What you need to do: Exactly copy the final stretch of the listing below: the line with "Cu2RhPt (space group" and every line after it.
>>>>>
Computed values

dicalcium silicate (Ca2SiO4) (space group Fddd) by DFT-LDA => atomic volume 12.5 Å³ per atom [expt.: Ca2SiO4 (P21/c): volume = 12.24 Å³/atom (diffraction)]
CoAu7 (space group Fm-3m) by HISS (remark: not the ground state) => atomic volume 17.1 Å³ per atom
orthorhombic tungsten monoboride, -0.5% [001] uniaxial strain by PET-MAD-S 1.6 (machine-learned potential) => atomic volume 10.3 Å³ per atom [expt.: unstrained WB (I41/amd): volume = 10.27 Å³/atom (diffraction)]
ZnCd3S4 (space group P-43m) by r2SCAN meta-GGA => atomic volume 23.8 Å³ per atom
Ni2CuAl3 (space group P2/m) by MS1 => atomic volume 12.1 Å³ per atom
AlTeSe (space group P1) by DFT-LDA => atomic volume 24.0 Å³ per atom
Cu2RhPt (space group Cmmm) by optB88-vdW => atomic volume 13.8 Å³ per atom
MgAgZn (space group Imma) by MACE-MPA-0 (machine-learned potential) => atomic volume 18.0 Å³ per atom
chalcopyrite CdSnP2 (space group I-42d) by r2SCAN meta-GGA => atomic volume 25.5 Å³ per atom
SnCu2Br6 (space group R-3), external pressure of 4 GPa by r²SCAN+D3(BJ) => atomic volume 23.6 Å³ per atom
Al2Mg2Te4Se (space group P-3m1), -1% [1-100] uniaxial strain by r²SCAN+rVV10 => atomic volume 28.3 Å³ per atom
Pt5Cu (space group Cmmm) by MACE-MPA-0 (machine-learned potential) => atomic volume 15.0 Å³ per atom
<<<<<
Finished exercise:
Cu2RhPt (space group Cmmm) by optB88-vdW => atomic volume 13.8 Å³ per atom
MgAgZn (space group Imma) by MACE-MPA-0 (machine-learned potential) => atomic volume 18.0 Å³ per atom
chalcopyrite CdSnP2 (space group I-42d) by r2SCAN meta-GGA => atomic volume 25.5 Å³ per atom
SnCu2Br6 (space group R-3), external pressure of 4 GPa by r²SCAN+D3(BJ) => atomic volume 23.6 Å³ per atom
Al2Mg2Te4Se (space group P-3m1), -1% [1-100] uniaxial strain by r²SCAN+rVV10 => atomic volume 28.3 Å³ per atom
Pt5Cu (space group Cmmm) by MACE-MPA-0 (machine-learned potential) => atomic volume 15.0 Å³ per atom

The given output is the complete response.